The Deacons were as mysterious as they were legendary for their courage. For they did in the Deep South what the Black Panther Party would later attempt in the West. The Deacons -- Black men -- had armed themselves against the terror of white racism. One must remember what these men were up against to understand what they did in Bogalusa. In the Deep South, a Black man could be lynched for not stepping into the gutter as a white man, woman or child passed him in the street.
The Jim Crow of the South held the entire Black population hostage to the whims of any white person. And then there was the Klan or the Nightriders, as some called them, dressed in sheets and gowns always ready to defend "white honor" by murder and terror. For a Black man to raise a hand to a white man under these conditions was an automatic death sentence. For a Black man to point a gun at a white man was an act of insanity. Now Showtime has brought the story of the Deacons for Defense to cable television.
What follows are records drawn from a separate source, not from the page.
Calculated properties

Ru (0001) deposited on CaTiO3 (100); r2SCAN+rVV10 (remark: this method failed a lab check: a work of adhesion's change between two substrates); work of separation: 1.35 J/m²; work of adhesion (at most twice the metal's surface energy): 1.35 J/m²; contact angle: 126 degrees
Pnma GeS(100) on P-421m AgYTe2(101); r2SCAN+rVV10; work of separation: 0.36 J/m²; shortest distance across: 2.71 Å; interface dipole: -0.59 eV
Pm-3m Pd3Sn(110) on R-3m Bi(0001); r2SCAN+rVV10; work of separation: 2.04 J/m²; shortest distance across: 2.78 Å; contact potential: 0.19 eV
Cmcm Sr2Ta2O7(010) on R-3m Sr2NBr(10-14); r2SCAN+rVV10; work of separation: 0.91 J/m²; shortest distance across: 2.50 Å; interface dipole: 0.31 eV
monoclinic Ni3Sn4 (001)/tetragonal PbClF (001) stack; r2SCAN+rVV10 (remark: this method failed a lab check: work of separation); work of separation: 0.42 J/m²
InSe (0001) (P63/mmc)/tetragonal Sr2ZnN2 (110) stack; r2SCAN+rVV10; work of separation: 0.39 J/m²; shortest distance across: 3.20 Å; interface dipole: 0.97 eV
cubic NbC (100)/β-MoTe2 (001) stack; r2SCAN+rVV10; work of separation: 0.86 J/m²; shortest distance across: 2.90 Å; contact potential: -1.09 eV
Fe(110) on In2O3(110) (bixbyite structure); r2SCAN+rVV10 (remark: this method failed a lab check: a work of adhesion's change between two substrates); work of separation: 2.30 J/m²; work of adhesion (at most twice the metal's surface energy): 2.30 J/m²; contact angle: 101 degrees
Cu3Au (111) deposited on SrO-terminated SrTiO3 (001); r2SCAN+rVV10 (remark: this method failed a lab check: a work of adhesion's change between two substrates); work of separation: 0.80 J/m²; work of adhesion (at most twice the metal's surface energy): 0.80 J/m²; contact angle: 120 degrees
TaCoTe2 in bilayer form; r2SCAN+rVV10 (remark: this method failed a lab check: work of separation); work of separation: 0.384 J/m²
tetragonal Ga2AsP (112) [zincblende (110)]/rhombohedral MoS2 (0001) stack; r2SCAN+rVV10; work of separation: 0.26 J/m²; shortest distance across: 3.36 Å; interface dipole: -0.11 eV
hexagonal Zr (0001)/cubic Ca (111) stack; r2SCAN+rVV10; work of separation: 1.90 J/m²; shortest distance across: 3.17 Å; contact potential: 1.25 eV
hexagonal close-packed Os (10-10)/zircon-type NbBO4 (110) stack; r2SCAN+rVV10 (remark: this method failed a lab check: work of separation); work of separation: 1.97 J/m²
monoclinic K2PaF7 (11-1)/tetragonal Cu2WS4 (001) stack; r2SCAN+rVV10; work of separation: 0.19 J/m²; shortest distance across: 3.10 Å; interface dipole: -0.10 eV
Pm-3m LaSn3(100) on C2/c Y2MoO6(100); r2SCAN+rVV10 (remark: this method failed a lab check: work of separation); work of separation: 1.33 J/m²
cubic YPd3 (100)/tetragonal SrGa4 (112) stack; r2SCAN+rVV10; work of separation: 2.92 J/m²; shortest distance across: 2.46 Å; contact potential: 1.06 eV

Starring Forrest Whitaker and the great Ossie Davis, this production is as true a dramatization as we can expect from a commercial undertaking.
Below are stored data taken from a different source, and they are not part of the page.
HSE06 predicts that Ni2LaS4 (I41/a) (alternating spin-up and spin-down (110) planes) (remark: doubtful) has a volume of 19.5 Å³ per atom.
HSE06 predicts that body-centered cubic silver phosphate (+0.75% isotropic strain within the (001) plane) has a volume of 14.0 Å³ per atom. Experiment gives unstrained Ag3PO4 (P-43n) a volume of 13.68 Å³/atom (diffraction).
PBEsol gives Cu4ZnHgSn2Se6Te2 (Cm) (+3% uniaxial strain along [010], other dimensions held) an energy relative to the unstrained cell of 5.920 meV/atom and a uniaxial stress, positive in tension of 2.625 GPa.
PBEsol predicts that Ac2ZnO4 (I4/mmm) has a hole mass (harmonic mean over directions) of 0.681 m_e.
SCAN+rVV10 predicts that Al3CuP2Te2 (P-4m2) (remark: doubtful) has a hole mass (harmonic mean over directions) of 0.393 m_e.
LAK gives Bi3O4Br (P4/mmm) a calculated smallest direct gap of 2.235 eV.
PET-OMat-S+D3(BJ) (machine-learned potential) gives CoCs2SeSF (Cm) (+1% axial strain in the [11-20] direction) an energy relative to the unstrained cell of 0.371 meV/atom and a uniaxial stress, positive in tension of 0.541 GPa.
MACE-MPA-0 (machine-learned potential) gives Pt3Se4 (C2/m) a volume of 21.1 Å³ per atom.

The story of the Deacons is deftly told through the eyes of Marcus Clay played by Whitaker. Marcus Clay is a mill worker at the highly segregated plant that owns the town of Bogalusa. Owing his livelihood to the white folks at the plant, Marcus is no friend to the efforts that are erupting throughout the deep South to end segregation. He has grown up with white violence and wishes to keep it away from his family. But Marcus' dream of living alongside of white violence is shattered when a friend is beaten for placing his name on a list reserved for white men at the plant where he works and when his daughter suffers the same fate during a civil rights march to desegregate the town. The final straw comes when, after attempting to save his daughter from her beating, he find himself taken out and beaten by the local police. Marcus Clay's answer to the violence visited upon friend and family is to form the Deacons for Defense.
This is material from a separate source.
First-principles data

1. Al2 Ti1 (Cmmm), v$_\text{Al}$, the 2d Al site, with the a axis shorter than b: r2SCAN + defect scattering theory (remark: not checked against measurements) direction-averaged residual resistivity per atomic percent in the dilute limit 12.8 μΩ cm per at.%, residual resistivity increase per at.% of defects along [100], dilute limit 5.64 μΩ cm per at.%, b-axis residual resistivity per atomic percent in the dilute limit 11.2 μΩ cm per at.%, out-of-plane (c-axis) residual resistivity per at.%, dilute limit 21.7 μΩ cm per at.%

The story continues in the expected manner. There are a series of victories and set backs for the Deacons. Houses are burned. White civil rights workers try unsuccessfully to turn the Deacons back towards Martin Luther King's technique of non-violence. Next, there is a dramatic showdown between the Deacons and the Klan. But despite a plot where all the moves of the players are predictable, the Deacons for Defense succeeds in gathering sympathy from its audience. And, if the history of the Deacons gets a little disjointed, not to worry. Showtime has smartly added a small documentary on the Deacons after the movie. Whatever is lost in the movie is more than covered in the documentary called "Defending the Deacons."
Taken together, the movie and the documentary do more justice to the legend of the Deacons than harm. All in all, the Deacons for Defense (with the documentary) is well worth watching.